### [Required action]
Repeat exactly the lines below that lie between the line with "isotropic Young's modulus" and the line with "DOS within ~0.2", counting both of those lines as part of the answer.
══ Exercise input
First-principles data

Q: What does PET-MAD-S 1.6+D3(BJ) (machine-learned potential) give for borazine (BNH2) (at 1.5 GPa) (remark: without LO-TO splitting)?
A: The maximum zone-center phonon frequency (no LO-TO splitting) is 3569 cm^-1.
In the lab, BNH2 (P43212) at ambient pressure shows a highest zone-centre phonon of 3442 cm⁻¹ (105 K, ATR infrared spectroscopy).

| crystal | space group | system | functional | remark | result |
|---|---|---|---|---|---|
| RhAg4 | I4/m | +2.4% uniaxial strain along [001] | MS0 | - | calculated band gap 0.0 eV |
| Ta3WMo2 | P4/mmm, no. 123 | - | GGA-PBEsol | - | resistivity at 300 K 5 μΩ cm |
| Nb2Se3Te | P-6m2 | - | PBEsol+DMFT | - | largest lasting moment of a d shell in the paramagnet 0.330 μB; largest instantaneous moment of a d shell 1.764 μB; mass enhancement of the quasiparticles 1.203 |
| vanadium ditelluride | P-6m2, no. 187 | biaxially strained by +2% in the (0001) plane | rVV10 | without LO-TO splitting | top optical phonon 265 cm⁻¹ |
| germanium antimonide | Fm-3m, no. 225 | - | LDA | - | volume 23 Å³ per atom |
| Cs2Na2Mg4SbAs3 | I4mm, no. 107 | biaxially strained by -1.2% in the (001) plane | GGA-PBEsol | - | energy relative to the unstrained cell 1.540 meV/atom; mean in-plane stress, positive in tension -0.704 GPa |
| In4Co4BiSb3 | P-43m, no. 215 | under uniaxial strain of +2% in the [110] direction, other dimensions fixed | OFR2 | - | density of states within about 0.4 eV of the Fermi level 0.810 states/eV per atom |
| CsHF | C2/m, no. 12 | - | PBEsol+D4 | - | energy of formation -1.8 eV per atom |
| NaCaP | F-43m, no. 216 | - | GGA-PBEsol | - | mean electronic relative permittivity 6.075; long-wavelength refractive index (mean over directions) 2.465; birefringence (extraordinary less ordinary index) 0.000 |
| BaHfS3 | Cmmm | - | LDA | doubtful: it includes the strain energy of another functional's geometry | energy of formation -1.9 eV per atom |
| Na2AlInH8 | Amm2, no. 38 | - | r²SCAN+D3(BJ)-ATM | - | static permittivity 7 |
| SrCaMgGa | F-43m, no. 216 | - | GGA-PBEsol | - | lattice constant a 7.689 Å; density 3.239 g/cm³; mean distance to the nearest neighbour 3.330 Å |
════
══ Exercise input
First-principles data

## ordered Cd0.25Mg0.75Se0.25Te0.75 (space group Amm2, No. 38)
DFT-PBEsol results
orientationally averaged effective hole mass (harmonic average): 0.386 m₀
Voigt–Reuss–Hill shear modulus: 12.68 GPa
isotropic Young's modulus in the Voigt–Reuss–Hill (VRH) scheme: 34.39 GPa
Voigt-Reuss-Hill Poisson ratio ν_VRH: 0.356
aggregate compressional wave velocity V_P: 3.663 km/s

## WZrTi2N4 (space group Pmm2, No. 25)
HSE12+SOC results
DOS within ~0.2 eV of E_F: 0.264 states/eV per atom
════
══ Exercise input
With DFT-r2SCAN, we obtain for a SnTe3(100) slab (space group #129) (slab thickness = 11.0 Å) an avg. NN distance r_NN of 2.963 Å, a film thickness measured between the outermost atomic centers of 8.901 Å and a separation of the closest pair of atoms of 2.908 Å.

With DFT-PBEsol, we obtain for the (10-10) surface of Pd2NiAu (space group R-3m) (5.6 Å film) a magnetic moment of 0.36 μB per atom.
════
### [Written solution]
isotropic Young's modulus in the Voigt–Reuss–Hill (VRH) scheme: 34.39 GPa
Voigt-Reuss-Hill Poisson ratio ν_VRH: 0.356
aggregate compressional wave velocity V_P: 3.663 km/s

## WZrTi2N4 (space group Pmm2, No. 25)
HSE12+SOC results
DOS within ~0.2 eV of E_F: 0.264 states/eV per atom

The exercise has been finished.